What happened here was that I gathered together a few bits and pieces for a new issue intended as #164, got distracted, forgot all about it, and started again from scratch in 2020. I continue to blame the SF Encyclopedia for practically everything.
Why, yes, since you mention it so pointedly, it has been a long time since Cloud Chamber appeared at all, and the December 2011 issue wasn't exactly crammed with substantive content; the last "proper" issue appeared in December 2010. Naturally I continue to blame the SF Encyclopedia, for which – besides the eternal round of copyediting and uploading entries and corrections – I've been persuaded to spend a lot of time devising extra features like the Picture Gallery and the script that presents John Clute's sometimes horrendously complicated bibliographical checklists in straight alphabetical or chronological order (more about this here).
The Thog Files. Another reason for a Thog submission failing to appear in Ansible may be that the quotation, rather than provoking an immediate smile, needs a little thought to work out just what's wrong. Nonie Rider understands this: "Too many words not fit in Thog's head, but here's a 'Lenape shell tools were better than we thought!' special for your own amusement: 'New York is a city of forgotten secrets. / Perhaps it began ten thousand years ago, when a glacier buried an entire forest alive beneath what is now the Upper West Side. Ten centuries later, workmen digging a new subway tunnel came across all those lost trees deep underground, frozen in time. They had to cut through them with chain saws just to keep digging.' (Scott Mebus, The Gods of Manhattan, 2008)."
As Others Saw Us. The Ansible "As Others See Us" department should, I feel, stick to contemporary coverage. So when Martin Morse Wooster sends nine-year-old snippets, I keep them for CC: "Hooray! St Hilda's College, Oxford, will once again echo to the patter of hairy feet, with the Tolkien Society's 2004 'Oxonmoot.' This is the year's main social event for tragic hobbit obsessives – sorry, that's a low blow, and quite undeserved." (The Spectator, 7 August 2004) Perhaps nowadays the Speccie has adopted the happy net convention of following cheap insults with a little smiley face which is somehow supposed to make it all right but, exactly as above, doesn't.
The Letter Column
An Anonymous Correspondent communicates a passage from "Kate Orman's Night of the Living Dad, which is now extremely out of print ... describing how some time travellers got stranded on Earth:
"We appeared halfway between Earth and Mars, and limped as close to Earth as we dared." He was tapping keys, bringing up the inventory program. "Then we sent the ship on a course for the sun and crammed ourselves into an escape pod."
"Where did you land?"
"In the Welsh countryside. We were lucky to come down over land. Hogan got married nine years ago. He's living in Upper Norwood. Beilby died of the common cold. And no one knows what happened to Langford."

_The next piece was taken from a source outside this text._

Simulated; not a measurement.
{"formula": "MgMn3Rh4", "space_group": "Pmmm", "property": "magnetic ground state among collinear orders", "method": {"name": "r²SCAN", "program": "dft", "known_error": "On metals of V to Ni other than oxides and halides in our tests, it told rightly whether a magnet has a net moment or is an antiferromagnet in 82 of 96, made strong magnets' net moments 14% too large on average, and gave moments to 13 of 22 that have no magnetic order. Its competing phases and elements may have used any of our builds. Put on one zero, their energies agreed within 0.13 meV per atom in nine of ten, but about one magnetic run in fifty ended in another state."}, "notes": ["The moments are spins alone, and a site's is that within a sphere whose radius is about 0.4 of its atom's shortest bond.", "A label such as Mn1 counts that element's sites, in the structure's order.", "Plain r²SCAN's moments in the antiferromagnetic metals that we tested were about right where the measured ones are large, but 1 to 2 μB too high where those are about 2 μB or less. Plain r²SCAN also gives moments, small or large, to many metals that have no magnetic order.", "r²SCAN's large moments on Mn made several metals' volumes over 5% too large in our tests."], "caution": "Some of these results are doubtful; see the notes after them.", "structure": {"cell": {"a": 3.053, "b": 4.276, "c": 8.618}, "sites": [["Mg", "1a", 0, 0, 0], ["Mn", "1c", 0, 0, 0.5], ["Mn", "2r", 0, 0.5, 0.2507], ["Rh", "1f", 0.5, 0.5, 0], ["Rh", "1h", 0.5, 0.5, 0.5], ["Rh", "2s", 0.5, 0, 0.2537]], "relaxed_in": "r²SCAN", "starting_structure": "a calculated one from the Alexandria database"}, "values": {"magnetic_order": "antiferromagnetic", "kind_of_order_is_decided_in_this_method": true, "net_moment_μB_per_formula_unit": 0.0, "site_moments_μB": {"Mn1": [3.78, -3.78], "Mn2": [3.8, -3.8], "Rh2": [0.52, -0.52], "Rh3": [0.42, -0.42]}, "list_of_orders": [{"order": "the ground state's order (spins opposed in none of the Mn1–Mn2 pairs at 3.04 Å, 1/3 of the Mn2–Mn2 pairs at 4.28 Å and none at 4.31 Å)", "energy_meV_per_magnetic_atom": -52}, {"order": "spins opposed in half of the Mn1–Mn2 pairs at 3.04 Å, 1/3 of the Mn2–Mn2 pairs at 4.28 Å and all at 4.31 Å", "energy_meV_per_magnetic_atom": -24}, {"order": "spins opposed in half of the Mn1–Mn2 pairs at 3.04 Å, 2/3 of the Mn2–Mn2 pairs at 4.28 Å and none at 4.31 Å", "energy_meV_per_magnetic_atom": -19.6}, {"order": "spins opposed in all of the Mn1–Mn2 pairs at 3.04 Å, none of the Mn2–Mn2 pairs at 4.28 Å and none at 4.31 Å", "energy_meV_per_magnetic_atom": -4.1}, {"order": "parallel spins", "energy_meV_per_magnetic_atom": 0}]}, "ground_state": {"method": "r²SCAN", "program": "dft", "energy_above_hull_meV_per_atom": 0}, "notes_on_the_results": {"notes": ["By their coarse meshes of k-points, the list's energies can be several meV off.", "Spins are parallel out to 4.30 Å, and opposed in all of the Mn2–Mn2 pairs at 4.32 Å and in none of the Mn1–Mn1 pairs at 5.25 Å. The spins form (001) layers 2.1 to 4.3 Å apart, three up and three down.", "This is the lowest state found from 18 collinear starts. The list's distances and energies, per Mn, are from rougher runs with fewer k-points, on the structure relaxed from parallel spins. With the two compared states relaxed and with the full k-points, this state lies 53 meV per Mn below parallel spins. The list leaves out further states, from −4.2 up."]}}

Ralph Houston on last issue's Language Lesson:
I liked the item about barley sugar doing the full circle. It reminded me of something similar. The Dutch word for rampart or indeed bulwark is bolwerk. The French took it to mean the road on top and it became boulevard. The Dutch in turn liked this word and re-imported it, so now you can have a boulevard running along the top of a bolwerk.
Yvonne Rousseau passed on a fragment of Thoggish pedantry from an Australian paper:
I did not know testicles could write. In his review of Ian Morris's Why the West Rules – For Now ("Backwardness has its advantages", February 19-20), Cameron Woodhead reveals that at least one pair could do so: "While writing his magnum opus, Decline and Fall of the Roman Empire, Edward Gibbon's testicles swelled to grotesque size." If they were writing now, would they use a ballpoint pen instead of a quill?
(Tony English, Glenalta, South Australia, letter in Weekend Australian, 5-6 March 2011)
Martin Morse Wooster unearthed a passage of British political doomsaying:
This is from a section in the May 20, 1981 Hansard called "Control of Space Invaders and Other Electronic Games" in which George Foulkes, Labour member for South Ayrshire, proposed national regulations on video games. The House of Commons decided not to consider Foulkes's bill by a 114-94 margin. "Space Invaders" is not capitalized in Hansard.
"This is what is happening to our young people. They play truant, miss meals, and give up other normal activity to play 'space invaders.' They become crazed, with eyes glazed, oblivious to everything around them, as they play the machines. It is difficult to appreciate unless one has seen it for oneself. I suggest that right hon. and hon. members who have not seen it should go incognito to an arcade or café in their own areas and see the effect that it is having on young people. The machines that have a target of the highest previous score obtained particularly attract a youngster to play them again and again in an effort to beat the previous record. There is little hope of the craze fading, because the current machines have an interest span of about two years, compared with seven months for most amusement machines. There are second and further generations of more advanced machines to hook the kids if the attraction of the previous machines should fade, including one with a three-dimensional effect."
So nothing was done to nip this evil in the bud, with the horrid effects that we see around us today.